Stuffing Breaded,
Fried Turkey
Ingredients
Turkey Cutlets
2 pounds turkey breasts, deboned
1/2 cup country style, Dijon mustard
1/3 cup Shoyu white soy sauce <<<shop
1 tablespoon freshly minced, garlic
Breading
Note: It's very important to firmly squeeze the juices out of the celery and onion after grating or the breading will be too soft. I recommend pressing the grated celery and onion between paper towels after grating and squeezing, to remove as much juices as possible.
I recommend using a food processor with a grater attachment to grate the celery and onion.
1 cup plain, bread crumbs
1 cup Panko, bread crumbs
1 teaspoon fine, sea salt
1 tablespoon finely chopped, fresh thyme
3 -12" in length, celery ribs, coarsely grated, juices squeezed out
1 medium sized yellow onion (7 ounces) coarsely grated, juices squeezed out
2 large baking sheets with wired racks
All purpose flour for dredging
3 large eggs, whisked
Ground, dried sage (don't use rubbed)
Cooking oil, peanut, safflower, etc
Food thermometer
Directions
Turkey Cutlets
Cut the turkey into 4-6 ounce servings and pound to about a 1/4 inch thickness. Whisk the mustard, soy sauce and garlic together in a bowl and rub all over the turkey cutlets. Let marinate for 2 hours.
Breading
Note: The sage will be sprinkled onto the cutlets after frying to preserve it's delicate flavor. Also, If you like spice, add a teaspoon of black pepper. The sage gives a nice warmth but you may like more heat.
Add the the bread crumbs, salt and thyme to a bowl and whisk together. Mix in the celery and onion and spread out onto a large baking sheet.
Dredge a turkey cutlet into the flour and shake off excess. Dip the cutlet into the egg, shake off excess and place onto the breading mixture. Press both the sides of the cutlet firmly to coat thoroughly and then place on one of the wired racks. Repeat until all cutlets are coated.
Frying
Note: If making multiple batches, use two frying pans and/ or change out the oil after every second batch.

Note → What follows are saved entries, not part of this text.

[-7.61, 0.15, 8.16], [-2.92, -3.51, 8.26], [-2.95, -0.87, 9.56], [-4.65, -5.14, 9.75], [-2.4, -2.61, 9.82], [-6.26, 2.17, 10.05], [-3.22, -3.06, 11.42], [-7.78, 0.02, 11.74], [-5.0, -2.59, 11.69], [-0.36, -0.86, 12.0], [-5.81, 1.74, 13.31], [-2.39, -2.6, 13.61], [-4.78, -5.2, 13.61], [-3.43, -0.44, 13.92], [-0.82, -0.44, 15.23], [-5.0, -2.6, 15.54], [-7.83, 0.0, 15.54], [-2.77, -3.46, 15.84], [-2.98, -0.86, 17.15], [-4.78, -5.2, 17.46], [-2.39, -2.6, 17.46], [-6.26, 2.16, 17.76], [-3.21, -3.05, 19.07], [-2.17, -5.2, 19.38], [-5.0, -2.6, 19.38], [-0.37, -0.86, 19.68], [-5.8, 1.72, 21.01], [-2.32, -2.57, 21.26], [-4.77, -5.18, 21.28], [-3.43, -0.39, 21.59], [-0.81, -0.36, 22.96], [-4.8, -2.66, 23.23], [-2.18, -5.2, 23.18], [-2.52, -3.44, 23.49], [-3.31, -1.03, 24.63], [-5.08, -5.39, 25.34], [-2.31, -2.51, 25.1], [-6.18, 3.05, 25.33], [-5.56, -5.27, 7.53], [-5.56, 2.44, 7.65], [-2.39, 0.15, 8.16], [-3.36, 1.7, 8.26], [-7.73, -6.07, 9.56], [-5.09, 0.06, 9.75], [-2.84, 2.59, 9.82], [-5.39, -8.24, 10.05], [-3.66, 2.14, 11.42], [-2.56, 0.02, 11.74], [-5.44, 2.61, 11.69], [-5.15, -6.06, 12.0], [-4.94, -8.66, 13.31], [-7.17, -7.8, 13.61], [-5.22, 0.0, 13.61], [-8.22, -5.65, 13.92], [-5.6, -5.65, 15.23], [-5.44, 2.6, 15.54], [-2.61, 0.0, 15.54], [-3.2, 1.74, 15.84], [-7.77, -6.06, 17.15], [-5.22, 0.0, 17.46], [-7.17, -7.8, 17.46], [-5.39, -8.25, 17.76], [-3.65, 2.16, 19.07], [-2.61, 0.0, 19.38], [-5.44, 2.6, 19.38], [-5.16, -6.06, 19.68], [-4.94, -8.65, 20.98], [-2.85, 2.53, 21.24], [-5.23, -0.03, 21.32], [-8.24, -5.74, 21.58], [-5.56, -5.55, 22.94], [-5.36, 2.7, 23.19], [-2.63, -0.01, 23.23], [-2.99, 1.81, 23.49], [-7.69, -5.98, 24.82], [-5.38, -0.55, 25.47], [-7.22, -7.75, 25.14], [-5.43, -7.92, 25.66], [-5.99, -0.06, 7.53], [-4.69, -7.96, 7.65], [-7.17, -5.05, 8.16], [-8.14, -3.51, 8.26], [-8.17, -0.87, 9.56], [-9.87, -5.14, 9.75], [-7.62, -2.61, 9.82], [-5.83, -3.04, 10.05], [-8.44, -3.06, 11.42], [-7.34, -5.18, 11.74], [-4.57, -7.8, 11.69], [-5.58, -0.86, 12.0], [-5.38, -3.46, 13.31], [-7.61, -2.6, 13.61], [-4.35, -10.4, 13.61], [-2.99, -5.65, 13.92], [-6.04, -0.44, 15.23], [-4.56, -7.8, 15.54], [-7.39, -5.2, 15.54], [-7.99, -3.46, 15.84], [-2.55, -6.06, 17.15], [-4.35, -10.4, 17.46], [-7.61, -2.6, 17.46], [-5.82, -3.05, 17.76], [-8.43, -3.05, 19.07], [-7.39, -5.2, 19.38], [-4.56, -7.8, 19.38], [-5.59, -0.86, 19.68], [-5.36, -3.44, 21.0], [-7.58, -2.54, 21.28], [-4.36, -10.39, 21.31], [-2.98, -5.59, 21.56], [-6.08, -0.6, 22.95], [-4.73, -7.84, 23.24], [-7.39, -5.26, 23.15], [-8.13, -3.55, 23.4], [-2.8, -6.14, 24.71], [-9.88, -5.14, 25.31], [-7.59, -2.5, 24.72], [-6.01, -2.89, 25.53], [-6.92, -5.82, 42.87], [-3.05, 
0.0681], ["N", 0.0, 0.0, 0.0681], ["N", 0.1667, 0.3333, 0.0681], ["N", 0.3333, 0.6667, 0.0681], ["N", 0.3333, 0.1667, 0.0681], ["N", 0.5, 0.5, 0.0681], ["N", 0.6667, 0.8333, 0.0681], ["N", 0.5, 0.0, 0.0681], ["N", 0.6667, 0.3333, 0.0681], ["N", 0.8333, 0.6667, 0.0681], ["N", 0.8333, 0.1667, 0.0681], ["Ga", 0.0, 0.5, 0.1093], ["Ga", 0.1667, 0.8333, 0.1093], ["Ga", 0.0, 0.0, 0.1093], ["Ga", 0.1667, 0.3333, 0.1093], ["Ga", 0.3333, 0.6667, 0.1093], ["Ga", 0.3333, 0.1667, 0.1093], ["Ga", 0.5, 0.5, 0.1093], ["Ga", 0.6667, 0.8333, 0.1093], ["Ga", 0.5, 0.0, 0.1093], ["Ga", 0.6667, 0.3333, 0.1093], ["Ga", 0.8333, 0.6667, 0.1093], ["Ga", 0.8333, 0.1667, 0.1093], ["N", 0.1667, 0.6667, 0.1228], ["N", 0.3333, 1.0, 0.1228], ["N", 0.1667, 0.1667, 0.1228], ["N", 0.3333, 0.5, 0.1228], ["N", 0.5, 0.8333, 0.1228], ["N", 0.5, 0.3333, 0.1228], ["N", 0.6667, 0.6667, 0.1228], ["N", 0.8333, 1.0, 0.1228], ["N", 0.6667, 0.1667, 0.1228], ["N", 0.8333, 0.5, 0.1228], ["N", 0.0, 0.8333, 0.1228], ["N", 1.0, 0.3333, 0.1228], ["Ga", 0.1667, 0.6667, 0.164], ["Ga", 0.3333, 1.0, 0.164], ["Ga", 0.1667, 0.1667, 0.164], ["Ga", 0.3333, 0.5, 0.164], ["Ga", 0.5, 0.8333, 0.164], ["Ga", 0.5, 0.3333, 0.164], ["Ga", 0.6667, 0.6667, 0.164], ["Ga", 0.8333, 1.0, 0.164], ["Ga", 0.6667, 0.1667, 0.164], ["Ga", 0.8333, 0.5, 0.164], ["Ga", 0.0, 0.8333, 0.164], ["Ga", 1.0, 0.3333, 0.164], ["N", 0.0, 0.5, 0.1775], ["N", 0.1667, 0.8333, 0.1775], ["N", 0.0, 0.0, 0.1775], ["N", 0.1667, 0.3333, 0.1775], ["N", 0.3333, 0.6667, 0.1775], ["N", 0.3333, 0.1667, 0.1775], ["N", 0.5, 0.5, 0.1775], ["N", 0.6667, 0.8333, 0.1775], ["N", 0.5, 0.0, 0.1775], ["N", 0.6667, 0.3333, 0.1775], ["N", 0.8333, 0.6667, 0.1775], ["N", 0.8333, 0.1667, 0.1775], ["Ga", 0.0, 0.5, 0.2187], ["Ga", 0.1667, 0.8333, 0.2187], ["Ga", 0.0, 0.0, 0.2187], ["Ga", 0.1667, 0.3333, 0.2187], ["Ga", 0.3333, 0.6667, 0.2187], ["Ga", 0.3333, 0.1667, 0.2187], ["Ga", 0.5, 0.5, 0.2187], ["Ga", 0.6667, 0.8333, 0.2187], ["Ga", 0.5, 0.0, 0.2187], ["Ga", 0.6667, 0.3333, 0.2187], ["Ga", 0.8333, 0.6667, 0.2187], ["Ga", 0.8333, 0.1667, 0.2187], ["N", 0.1667, 0.6667, 0.2321], ["N", 0.3333, 1.0, 0.2321], ["N", 0.1667, 0.1667, 0.2321], ["N", 0.3333, 0.5, 0.2321], ["N", 0.5, 0.8333, 0.2321], ["N", 0.5, 0.3333, 0.2321], ["N", 0.6667, 0.6667, 0.2321], ["N", 0.8333, 1.0, 0.2321], ["N", 0.6667, 0.1667, 0.2321], ["N", 0.8333, 0.5, 0.2321], ["N", 0.0, 0.8333, 0.2321], ["N", 1.0, 0.3333, 0.2321], ["H", 0.3333, 1.0, 0.2536], ["H", 0.1667, 0.1667, 0.2536], ["H", 0.3333, 0.5, 0.2536], ["H", 0.5, 0.8333, 0.2536], ["H", 0.6667, 0.6667, 0.2536], ["H", 0.6667, 0.1667, 0.2536], ["H", 0.8333, 0.5, 0.2536], ["H", 0.0, 0.8333, 0.2536], ["H", 1.0, 0.3333, 0.2536], ["O", 0.5385, 0.1068, 0.8149], ["Ga", 0.7259, 0.723, 0.7681], ["O", 0.3276, 0.0024, 0.7226], ["O", 0.0503, 0.515, 0.965], ["O", 0.1257, 0.2751, 0.9581], ["O", 0.0091, 0.1522, 0.6786], ["O", 0.2911, 0.6287, 0.7701], ["Ga", 0.6758, 0.6773, 0.6508], ["O", 0.7854, 0.0556, 0.8254], ["O", 0.745, 0.1021, 0.7755], ["Ga", 0.1352, 0.1076, 0.9447], ["Ga", 0.658, 0.2943, 0.8175], ["Al", 0.8336, 0.8379, 0.947], ["O", 0.0208, 0.1101, 0.801], ["O", 0.2455, 0.8924, 0.818], ["O", 0.8063, 0.1562, 0.6285], ["Al", 0.9486, 0.7267, 0.8509], ["Ga", 0.8272, 0.4944, 0.6511], ["O", 0.3888, 0.9426, 0.8674], ["O", 0.3616, 0.5364, 0.7199], ["Ga", 0.4712, 0.0185, 0.7015], ["Ga", 0.6847, 0.5091, 0.713], ["Ga", 0.2134, 0.2013, 0.8032], ["Ga", 0.3575, 0.3735, 0.7108], ["O", 0.5439, 0.575, 0.7691], ["O", 0.2964, 0.3692, 0.7826], ["O", 0.6045, 0.3265, 0.854], ["Ga", 0.0596, 0.8042, 0.8009], ["O", 0.1535, 0.9846, 0.9222], ["Ga", 0.7011, 0.0068, 0.7425], ["O", 0.6768, 0.0199, 0.6692], ["O", 0.6434, 0.1125, 0.7208], ["O", 0.793, 0.8452, 0.6718], ["O", 0.3544, 0.3531, 0.6719], ["O", 0.476, 0.6704, 0.6684], ["O", 0.7226, 0.7909, 0.8054], ["Ga", 0.1516, 0.1701, 0.6537], ["Ga", 0.9165, 0.2179, 0.7957], ["Ga", 0.2867, 0.7895, 0.753], ["O", 0.0278, 0.2885, 0.7588], ["Al", 0.1336, 0.6476, 0.649], ["Ga", 0.8507, 0.8687, 0.7081], ["Ga", 0.0009, 0.4847, 0.8302], ["O", 0.8395, 0.8912, 0.9136], ["O", 0.8412, 0.216, 0.9575], ["O", 0.9793, 0.6129, 0.6743], ["Ga", 0.7473, 0.4288, 0.8798], ["Al", 0.0223, 0.5368, 0.7034], ["O", 0.671, 0.8161, 0.9624], ["Ga", 0.0201, 0.2148, 0.7199], ["Ga", 0.1094, 0.6094, 0.8846], ["O", 0.1982, 0.3349, 0.6306], ["Ga", 0.6877, 0.8864, 0.8982], ["O", 0.1991, 0.6261, 0.8506], ["O", 0.6759, 0.3487, 0.96], ["O", 0.6516, 0.5015, 0.6736], ["O", 0.1796, 0.5808, 0.6805], ["O", 0.8159, 0.4589, 0.7206], ["Ga", 0.3542, 0.6781, 0.6955], ["Ga", 0.0132, 0.761, 0.7421], ["Al", 0.6639, 0.1644, 0.6487], ["O", 0.6938, 0.8108, 0.8641], ["O", 0.2973, 0.2429, 0.8376], ["O", 0.238, 0.7552, 0.9102], ["O", 0.0992, 0.6627, 0.7307], ["O", 0.989, 0.5238, 0.6275], ["Ga", 0.5391, 0.0765, 0.8877], ["O", 0.816, 0.6723, 0.9596], ["Ga", 0.3287, 0.008, 0.9459], ["O", 0.9043, 0.7462, 0.7733], ["O", 0.1955, 0.2107, 0.7213], ["O", 0.0773, 0.7732, 0.8764], ["Ga", 0.3454, 0.5042, 0.6461], ["O", 0.9826, 0.6405, 0.8223], ["Ga", 0.6659, 0.4962, 0.9444], ["O", 0.9816, 0.8731, 0.8301], ["O", 0.2062, 0.0478, 0.6709], ["Ga", 0.5004, 0.3317, 0.6511], ["Ga", 0.2001, 0.0465, 0.7099], ["Ga", 0.7817, 0.2862, 0.7074], ["O", 0.1977, 0.8272, 0.632], ["O", 0.8351, 0.3365, 0.8133], ["O", 0.4151, 0.7944, 0.726], ["O", 0.0253, 0.8983, 0.7184], ["O", 0.8623, 0.0298, 0.7249], ["O", 0.4879, 0.82, 0.8239], ["Ga", 0.4624, 0.375, 0.7706], ["Ga", 0.4759, 0.3766, 0.8368], ["O", 0.7998, 0.6367, 0.6301], ["Ga", 0.3714, 0.0262, 0.7918], ["O", 0.5169, 0.512, 0.9609], ["O", 0.2867, 0.6293, 0.6292], ["O", 0.6533, 0.4944, 0.907], ["O", 0.932, 0.4705, 0.8699], ["Ga", 0.5313, 0.8617, 0.6514], ["O", 0.516, 0.5525, 0.8498], ["O", 0.7607, 0.6915, 0.7261], ["O", 0.0792, 0.3957, 0.8102], ["O", 0.9765, 0.9783, 0.9647], ["O", 0.9951, 0.0426, 0.6298], ["O", 0.573, 0.3898, 0.8023], ["O", 0.3518, 0.6594, 0.9609], ["O", 0.6329, 0.0074, 0.9094], ["O", 0.1664, 0.8512, 0.7678], ["O", 0.7872, 0.6123, 0.8649], ["Ga", 0.5079, 0.6654, 0.9453], ["O", 0.5042, 0.5027, 0.6291], ["O", 0.2989, 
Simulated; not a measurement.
{"film": "Ir", "face": "Ir(111)", "precursor": "IrH(CO)4", "co_reactants": ["CH3OH"], "about": "A calculated cycle of thermal atomic layer deposition (ALD), in growth on one face of the film itself, so it says nothing of nucleation on another material. Its values are calculated, and use a measurement only where they say so. The precursor and the process may never have been tried, and volatility wasn't calculated. * marks an adsorbed species, (g) a gas and (s) a solid. Formulas show which atoms are joined, and no multiple bonds.", "caveat": "In rev-vdW-DF2's tests of this slab with Cl, CO and an adatom, a finer k-mesh than the energies' moved an energy of adsorption by up to 0.02 eV (1.0%), a wider cell (where the site was the same) by 0.05 eV (2.3%), and more held layers by 0.06 eV (2.9%), where the percentages are of those energies' mean size.", "series": ["Thermal ALD on Ir(111) with CH3OH, in which the metal's precursor changes", "Thermal ALD on Ir(111) from IrH(CO)4, in which the co-reactant changes", "Thermal ALD from IrH(CO)4 and CH3OH, in which the film or its face changes"], "conditions": "IrH(CO)4 at 10 Pa for 2 s, then CH3OH at 100 Pa for 10 s, each followed by 5 s in vacuum.", "method": {"slab": "The slab was cut from the crystal at rev-vdW-DF2's lattice (a = 3.859 Å), and is 11.1 Å thick, with its lowest 67% of atoms held.", "dft": "Plane-wave PAW DFT in our DFT code. Each adsorbed fragment and each step was calculated alone on a slab about 11 to 14 Å wide. Learned potentials proposed poses and paths, and rev-vdW-DF2 gave the structures and the adsorbates' harmonic vibrations. r²SCAN+rVV10, optB88-vdW and RPBE are single points on those. optB88-vdW is close kin to rev-vdW-DF2, so their agreement shows little. RPBE has no dispersion, and can leave a molecule unbound on those structures, which acts as a false barrier to its landing, so its kinetics means little for bulky precursors.", "network": "The steps were listed by rule: the loss of each ligand, the scissions of small fragments, chosen transfers of H and of ligands, and the ways to volatile products. A step outside that list may be faster. A metal complex or silane that any of our cycles doses is taken only in the pose in which it lands, even where a step makes it on the face. Some have a form that is lower by 0.2 to about 2 eV, so such a step can be far too slow.", "rates": "Harmonic transition-state theory, on the adsorbates' own modes less a saddle's lowest, with those under 50 cm⁻¹ raised to that, and ideal gases with their full entropy. There's no tunnelling, and equivalent paths count once. Diffusion and a molecule's landing in its adsorbed state are assumed to have no barrier. An atom joins or leaves a solid, with no barrier, as a bare adatom. On a flat face a lone one usually lies well above the solid, so the last ligand may leave more easily at a real step or island. A metal atom can also do so with one of the face's O, as at a kink, and in a further run with one halogen. Either can give etching, which may or may not be real. Where DFT's layers of a compound film's own elements, or of Al or Zn, gather into islands, atoms also pass straight between those and the solids, which can speed etching as well as growth, though a step's values are a lone adatom's. Other atoms first have to leave theirs.", "simulation": "Our own mean-field rate equations, with 15 sites a nm² and nothing fitted to measurements, ran from the clean face until the cycles repeated, or for 20 to 100 cycles. A longer run, or shorter time steps, can change an outcome, even one that isn't marked as still changing. By-products never return, one with a metal, Si or B but no C or H leaves no faster than its vapour pressure in that functional allows (where it isn't also a reactant, and the calculated solids and 100 Pa of O2 can make it up; RPBE's is often many powers of ten above the others', and can give false etching), and the face keeps its structure. In a cycle, residues stay on top and block the face, and a solid that their chemical potentials favour is only noted. The precursor was also run by itself, on the steps that all its cycles on this face share, and once more with its metal's carbides, nitrides, oxides and phosphides free to grow and one atomic layer of the film within reach. Any carbon of its own can also become graphite, with no barrier, in a third such run, and in no other. No other solid has a surface of its own, so the model can miss the growth of an oxide that ends a real window.", "crowding": "A fragment's binding weakens as in DFT's layers of it, or of one with the same two or more atoms other than H, and steeply beyond the densest, which a small cell can make too sharp for a large ligand. Any other, and NH3, is raised by the layer's spreading pressure times its van der Waals footprint, and if it's volatile by at most its binding. A gas with a calculated vapour pressure counts as volatile above 1e-4 Pa, a sharp switch that can itself set an onset. A metal complex's saddle is raised as its reactants are, and any other by the mean of its two sides. There are no hydrogen bonds between unlike species, so NH3 and H2O are hindered too much. In 267 of our rev-vdW-DF2 calculations of a fragment or a saddle in a layer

Add about 1/2 inch of cooking oil to a large frying pan and heat over medium temperature. Once oil is 350F (use thermometer) start frying the cutlets, being sure not to overcrowd. Once the bottom has browned, turn over and brown other side, turning over again about every minute too evenly cook. Once the center of each cutlet reaches 165F, remove, place onto the 2nd baking sheet with wired rack and lightly sprinkle each side with the ground sage. Place in a 200F oven to keep warm before serving. Serves 4-6.